- What is being asked
According to the passage on children's education in states affected by conflict, what percentage of young people in conflict-affected poor countries were literate in 2010?

- Passage provided
=== Begin Enclosure ===
We must increase investment in children’s education in states affected by conflict, such as Syria and Mali. That’s the message I’ll be taking to our partner USAID’s Education Summit this week. The Summit will bring together experts in education to share best practice around USAID’s three goals: literacy in the early years, education in conflict situations and giving young people the skills for economic success.
Twenty eight million of the world’s 61 million out-of-school primary-school aged children live in conflict-affected poor countries1. In 2010 only 79% of young people in conflict-affected poor countries2 were literate, compared with 93% in other poor countries. In Mali, our assessments have found that the most vulnerable children – the youngest, adolescent girls and those with disabilities - are not accessing education in areas affected by internal conflict. We’ve found that the usual barriers to education the children face are exacerbated, and the most vulnerable tend to be excluded from education interventions. And yet school provides safety and a normal routine, as well as learning, for children whose lives have been turned upside down.
Our experience during the Mali conflict also shows that it’s possible to take very practical steps to make sure that even the most vulnerable children benefit from education opportunities. Plan works with the government to make sure children and communities are involved in planning education support during the conflict. This ‘bottom up’ approach has provided locally-led solutions to getting children back into school, and has created new early play and learning opportunities for the very youngest.
=== End Enclosure ===
- Collected data
=== Begin Enclosure ===
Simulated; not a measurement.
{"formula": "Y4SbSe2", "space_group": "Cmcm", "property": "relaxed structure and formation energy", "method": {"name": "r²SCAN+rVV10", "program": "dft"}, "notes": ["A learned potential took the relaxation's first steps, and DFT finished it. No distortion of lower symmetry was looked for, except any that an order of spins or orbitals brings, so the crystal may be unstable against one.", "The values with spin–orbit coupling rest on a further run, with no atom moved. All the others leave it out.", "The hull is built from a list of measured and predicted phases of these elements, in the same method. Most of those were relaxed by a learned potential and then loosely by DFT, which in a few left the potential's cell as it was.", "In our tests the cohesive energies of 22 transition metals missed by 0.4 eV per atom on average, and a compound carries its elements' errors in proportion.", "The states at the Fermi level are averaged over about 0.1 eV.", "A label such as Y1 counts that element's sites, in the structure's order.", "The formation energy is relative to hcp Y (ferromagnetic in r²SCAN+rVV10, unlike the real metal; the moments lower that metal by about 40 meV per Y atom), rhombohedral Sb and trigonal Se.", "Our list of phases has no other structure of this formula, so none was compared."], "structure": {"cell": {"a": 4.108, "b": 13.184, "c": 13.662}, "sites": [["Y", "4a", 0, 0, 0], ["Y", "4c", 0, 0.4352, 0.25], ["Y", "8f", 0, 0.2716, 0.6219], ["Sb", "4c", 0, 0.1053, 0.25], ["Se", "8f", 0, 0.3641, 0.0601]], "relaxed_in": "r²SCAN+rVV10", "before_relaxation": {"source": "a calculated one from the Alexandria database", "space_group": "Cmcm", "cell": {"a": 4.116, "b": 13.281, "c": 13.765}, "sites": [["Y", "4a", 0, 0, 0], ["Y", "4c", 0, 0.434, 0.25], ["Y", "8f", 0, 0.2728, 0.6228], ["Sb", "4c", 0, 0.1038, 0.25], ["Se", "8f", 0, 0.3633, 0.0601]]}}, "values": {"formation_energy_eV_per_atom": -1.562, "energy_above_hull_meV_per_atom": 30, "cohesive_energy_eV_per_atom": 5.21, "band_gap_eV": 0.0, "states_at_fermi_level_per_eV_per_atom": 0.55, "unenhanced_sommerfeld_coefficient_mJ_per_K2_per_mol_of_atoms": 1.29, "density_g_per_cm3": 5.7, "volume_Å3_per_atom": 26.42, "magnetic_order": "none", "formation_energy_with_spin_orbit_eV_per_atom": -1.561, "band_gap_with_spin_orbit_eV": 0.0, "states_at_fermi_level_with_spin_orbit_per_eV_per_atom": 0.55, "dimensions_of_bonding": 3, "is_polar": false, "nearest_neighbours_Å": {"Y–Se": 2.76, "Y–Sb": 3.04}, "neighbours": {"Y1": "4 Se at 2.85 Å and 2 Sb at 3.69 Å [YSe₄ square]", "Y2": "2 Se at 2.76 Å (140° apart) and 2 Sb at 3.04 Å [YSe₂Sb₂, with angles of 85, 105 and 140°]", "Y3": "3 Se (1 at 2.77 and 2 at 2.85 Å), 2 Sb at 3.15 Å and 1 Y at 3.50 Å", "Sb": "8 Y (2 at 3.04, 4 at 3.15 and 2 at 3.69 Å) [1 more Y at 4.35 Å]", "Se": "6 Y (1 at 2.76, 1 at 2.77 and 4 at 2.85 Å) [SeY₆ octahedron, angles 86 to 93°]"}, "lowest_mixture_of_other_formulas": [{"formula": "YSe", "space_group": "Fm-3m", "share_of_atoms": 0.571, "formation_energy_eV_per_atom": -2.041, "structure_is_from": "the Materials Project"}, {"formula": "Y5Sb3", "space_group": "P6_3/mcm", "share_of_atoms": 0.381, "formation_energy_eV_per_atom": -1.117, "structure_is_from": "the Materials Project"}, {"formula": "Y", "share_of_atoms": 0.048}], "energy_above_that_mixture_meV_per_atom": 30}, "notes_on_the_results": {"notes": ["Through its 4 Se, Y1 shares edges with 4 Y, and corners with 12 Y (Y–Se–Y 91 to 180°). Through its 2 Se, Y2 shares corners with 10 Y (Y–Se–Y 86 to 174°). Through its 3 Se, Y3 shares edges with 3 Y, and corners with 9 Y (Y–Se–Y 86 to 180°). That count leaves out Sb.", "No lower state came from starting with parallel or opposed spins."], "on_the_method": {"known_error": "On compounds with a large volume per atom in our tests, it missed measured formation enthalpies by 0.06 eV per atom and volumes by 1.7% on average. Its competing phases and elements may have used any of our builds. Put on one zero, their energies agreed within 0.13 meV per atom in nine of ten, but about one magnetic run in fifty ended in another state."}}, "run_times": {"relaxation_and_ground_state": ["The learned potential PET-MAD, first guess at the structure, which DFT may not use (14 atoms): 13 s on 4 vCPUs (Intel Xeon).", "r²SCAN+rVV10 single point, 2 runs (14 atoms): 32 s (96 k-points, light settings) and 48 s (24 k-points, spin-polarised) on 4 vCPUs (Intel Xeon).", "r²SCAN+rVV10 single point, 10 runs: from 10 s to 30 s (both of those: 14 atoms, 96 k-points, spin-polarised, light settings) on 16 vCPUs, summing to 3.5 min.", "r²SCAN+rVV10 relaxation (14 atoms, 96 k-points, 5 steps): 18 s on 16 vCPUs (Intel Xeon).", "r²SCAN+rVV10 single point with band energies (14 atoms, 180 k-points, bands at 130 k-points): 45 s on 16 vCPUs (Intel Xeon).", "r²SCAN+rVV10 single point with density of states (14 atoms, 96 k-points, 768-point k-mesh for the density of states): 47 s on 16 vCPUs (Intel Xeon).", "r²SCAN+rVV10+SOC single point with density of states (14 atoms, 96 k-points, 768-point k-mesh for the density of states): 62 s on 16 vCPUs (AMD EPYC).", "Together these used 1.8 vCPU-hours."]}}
=== End Enclosure ===
- Solution to the problem
Only 79%.